Opening times are published as 08:15 to 14:20 each weekday. Families should note that this is earlier and shorter than many secondaries, so it is worth confirming how enrichment, intervention sessions, and any supervised end-of-day provision operates for working parents.
For travel, the academy serves the Bradford South area and the Tong locality. If your child will commute independently, check the safest walking routes and public transport options at the times students actually travel, not only during off-peak hours.
Wraparound care is not described in the published opening-times information, so families who need breakfast supervision or later pick-up should confirm arrangements directly with the academy.
GCSE performance profile. The current indicators show below-average progress and modest attainment overall. This may still suit many students, but families expecting high academic stretch across all subjects should probe how consistency is secured across departments, and what intervention looks like in Year 10 and Year 11.
Attendance focus. Published evidence flags attendance as an area that can limit learning for some pupils. If your child has a history of absence, ask what targeted strategies are used and how quickly concerns are escalated.
Careers breadth in earlier years. Careers support is described as stronger for older pupils than for earlier year groups. Families should ask how careers education now runs from Year 7 upwards, particularly for technical and apprenticeship routes.
Sixth-form clarity. Official records show the academy serves up to age 19, but the last full inspection referenced sixth-form suspension at that time. If you are considering Year 12 entry, ask for a clear explanation of the current post-16 offer, routes, and outcomes.
Tong Leadership Academy looks strongest where culture and structure matter most. The published picture is of a calm environment, respectful relationships, and a curriculum shaped around consistent routines, with a distinctive cadet and leadership offer that can give students a strong sense of identity and direction.
Academically, GCSE outcomes indicate meaningful improvement work remains, and families should evaluate subject consistency and intervention rather than relying on headline reputation. Best suited to students who benefit from routine, clear expectations, and leadership opportunities, and to families who want a school that prioritises safety, belonging, and personal development alongside qualifications.
The most recent inspection in October 2023 judged the school Good across all areas, and the published evidence describes a calm atmosphere with respectful relationships and an ambitious curriculum. Academic outcomes at GCSE are more mixed, so many families will weigh culture and structure alongside performance indicators when deciding fit.

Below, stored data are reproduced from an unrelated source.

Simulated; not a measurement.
{"formula": "Ce3Al", "space_group": "Pm-3m", "property": "plasma frequency and Fermi velocity", "method": {"name": "r²SCAN", "program": "The DFT code and BoltzTraP2 26.3.1", "known_error": "In our tests on 28 metals, its plasma frequencies missed the measured ones by 13% in the median and were mostly too high, most of all in the magnets Fe and FeSn, at 1.7 and 2.6 times the measured."}, "notes": ["BoltzTraP2 interpolated the bands from 85 irreducible k-points. The sums over the Fermi surface are at 300 K, without spin–orbit coupling. The plasma frequency is Drude's, unscreened. All electrons are taken to have one mean free path λ, which isn't calculated. Correlations that make electrons heavier are left out.", "These are the figures of the magnetic order that is given, and can change much with that order.", "Where Ce's 4f states lie at the Fermi level, their correlation can make the real velocity and plasma frequency far lower.", "The remaining notes are on the crystal's structure and ground state.", "r²SCAN leaves the 4f electron of trivalent Ce at the Fermi level, which can make an insulator a metal. A partly filled 4f shell has several states in r²SCAN, and a calculation can end in one that is up to 0.1 eV per atom above the lowest.", "r²SCAN can give a metal moments that are too large, or that the real one lacks, and can choose the wrong order."], "values": {"plasma_frequency_eV": 2.81, "rms_fermi_velocity_1e5_m_per_s": 2.23, "resistivity_times_mean_free_path_1e-16_ohm_m2": 18.3, "spin_polarisation_of_current_percent": -57}, "structure": {"cell": {"a": 4.742}, "sites": [["Ce", "3c", 0, 0.5, 0.5], ["Al", "1a", 0, 0, 0]], "relaxed_in": "r²SCAN", "starting_structure": "a calculated one from the Materials Project"}, "ground_state": {"method": "r²SCAN", "program": "dft", "energy_above_hull_meV_per_atom": 0, "magnetic_order": "ferromagnetic"}, "notes_on_the_results": {"notes": ["The mean plasma frequency is 1.31 eV for the majority spin and 2.49 eV for the minority spin, which add in squares. In these sums the two spins have 1.26 and 0.36 states per eV and atom, with root-mean-square velocities of 1.18 and 4.17 × 10⁵ m/s. With one relaxation time, the current's spin polarisation is 57%, in favour of the minority spin."]}, "run_times": {"this_property": ["r²SCAN single point with band energies, 2 runs (4 atoms, 2,048 k-points, spin-polarised): 47 s (bands at 40 k-points) and 52 s (bands at 85 k-points) on 4 vCPUs (AMD EPYC).", "r²SCAN single point with band energies (4 atoms, 2,048 k-points, bands at 320 k-points, spin-polarised): 20 s on 16 vCPUs (AMD EPYC).", "BoltzTraP2, band interpolation and Boltzmann transport, 2 runs (4 atoms): 9 s (22 bands, 40 irreducible k-points) and 10 s (23 bands, 85 irreducible k-points) on 4 vCPUs (Intel Xeon).", "Together these used 13 vCPU-minutes."]}}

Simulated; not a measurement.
{"formula": "MgPdO3", "space_group": "R3c", "property": "elastic stiffness", "method": {"name": "r²SCAN, from the stresses under strains of about 1% with the atoms relaxed, at 0 K", "program": "dft", "known_error": "In our tests of r²SCAN on semiconductors and insulators without moments, the bulk modulus was typically 6% from the measured one (167 crystals), and the shear modulus 4%, mostly too high (57)."}, "notes": ["The constants are the independent ones, in Voigt's notation, with x along a and y in the plane of a and b.", "The first three moduli are a polycrystal's, as Hill's means of Reuss's and Voigt's bounds, and they give the sound speeds and the Debye temperature. The hydrostatic bulk modulus is a single crystal's, in the limit of zero pressure. The minimum conductivity is Cahill's estimate of what vibrations alone would carry in the same solid fully disordered, at high temperature, and isn't the crystal's.", "An elastically stable crystal can still have unstable vibrations."], "caution": "The crystal's structure or ground state is in some doubt; see the notes after the results.", "structure": {"cell": {"a": 5.121, "c": 13.665}, "sites": [["Mg", "6a", 0, 0, 0], ["Pd", "6a", 0, 0, 0.2026], ["O", "18b", 0.0372, 0.3626, 0.2724]], "relaxed_in": "r²SCAN", "starting_structure": "a calculated one from the Open Quantum Materials Database"}, "values": {"bulk_modulus_GPa": 187, "shear_modulus_GPa": 96.7, "young_modulus_GPa": 247, "poisson_ratio": 0.28, "elastically_stable": true, "elastic_constants_GPa": {"C11": 307, "C12": 127, "C13": 138, "C33": 262, "C44": 129, "C14": -21.0}, "density_g_per_cm3": 5.74, "hydrostatic_bulk_modulus_GPa": 186, "bulk_modulus_bounds_GPa": [186, 187], "shear_modulus_bounds_GPa": [92.5, 101], "universal_anisotropy_index": 0.47, "bulk_over_shear_modulus": 1.93, "young_moduli_along_x_y_z_GPa": [216, 216, 174], "linear_compressibilities_along_x_y_z_per_TPa": [1.64, 1.64, 2.08], "longitudinal_sound_speed_km_per_s": 7.42, "transverse_sound_speed_km_per_s": 4.11, "mean_sound_speed_km_per_s": 4.57, "debye_temperature_K": 625, "minimum_lattice_thermal_conductivity_W_per_m_K": 1.8}, "ground_state": {"method": "r²SCAN", "program": "dft", "energy_above_hull_meV_per_atom": 33, "magnetic_order": "none"}, "notes_on_the_results": {"notes": ["The remaining notes are on the crystal's structure and ground state.", "In our tests on compounds of Rh, Ir, Pd, Pt or Au with oxygen or a halogen, so narrow a gap in r²SCAN was typically 45 to 65% narrower than HSE06's, which may itself be too wide."]}, "run_times": {"this_property": ["r²SCAN relaxation in a fixed cell for the elastic constants, 4 runs (10 atoms, 6×6×6 k-mesh, 4 steps): 12 to 20 s each on 16 vCPUs (AMD EPYC), summing to 60 s."]}}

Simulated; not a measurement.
{"formula": "SrInSe2", "space_group": "P1", "property": "Bader charges", "method": {"name": "r²SCAN+rVV10, with Bader's analysis of the density", "program": "our DFT code", "known_error": "In our tests on over 100 crystals, our DFT code's and VASP's mean charges of an element differed by 0.01 e in the median, and by about 0.3 e at most, in perchlorates, where our DFT code's match a calculation with all the electrons."}, "notes": ["Sites are numbered by element in the order of the structure's list, and are given only where an element's atoms differ by 0.05 e or more.", "A Bader charge is not an oxidation state: in a salt it's usually smaller, and in an alloy it also counts how the atoms share the space.", "Our own script averages the atoms' charges, and gives any maximum of the density on a bond between two like atoms of a non-metal or metalloid to those atoms.", "The remaining notes are on the crystal's structure and ground state.", "The gap in r²SCAN+rVV10 is typically 20 to 30% too narrow, by our tests."], "values": {"mean_charges_e": {"Sr": 1.52, "In": 0.79, "Se": -1.15}, "charges_of_unlike_sites_e": {"In1": 0.87, "In2": 0.7, "Se1": -1.0, "Se2": -1.13, "Se3": -1.24, "Se4": -1.25}, "mean_basin_volumes_Å3": {"Sr": 20.5, "In": 25.7, "Se": 39.8}}, "structure": {"cell": {"a": 4.191, "b": 7.763, "c": 8.755, "alpha": 115.24, "beta": 92.8, "gamma": 99.74}, "sites": [["Sr", "1a", 0, 0, 0], ["Sr", "1a", 0.2256, 0.6033, 0.3638], ["In", "1a", 0.7335, 0.1762, 0.5769], ["In", "1a", 0.7676, 0.467, 0.9042], ["Se", "1a", 0.213, 0.2041, 0.4059], ["Se", "1a", 0.3752, 0.718, 0.0461], ["Se", "1a", 0.6295, 0.3206, 0.1181], ["Se", "1a", 0.8048, 0.8657, 0.617]], "relaxed_in": "r²SCAN+rVV10", "starting_structure": "a calculated one from the Alexandria database"}, "ground_state": {"method": "r²SCAN+rVV10", "program": "our DFT code", "energy_above_hull_meV_per_atom": 113, "magnetic_order": "none"}, "run_times": {"this_property": ["Our DFT code, r²SCAN+rVV10 single point with Bader charges (8 atoms, 180 k-points): 24 s on 16 vCPUs (Intel Xeon)."]}}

Yes, demand indicators show more applications than offers in the latest snapshot, with 2.16 applications per place. In practice, this means families should treat admission as competitive and check the Bradford coordinated admissions process carefully.
For September 2026 entry, Bradford’s published secondary application window ran from 12 September 2025 to 31 October 2025. Offers were released on 2 March. For future years, dates typically follow a similar autumn pattern, but families should always confirm the current timetable.
The latest published GCSE indicators show Average Attainment 8 of 35.8 and a Progress 8 score of -0.61. The school’s FindMySchool GCSE ranking places it 3,399th in England and 27th in Bradford (FindMySchool ranking based on official data).
The cadet offer is a distinctive feature, referenced as part of a well-developed programme that raises aspirations. Published materials also reference creative and media options such as set design club and film club, alongside music and theatre productions.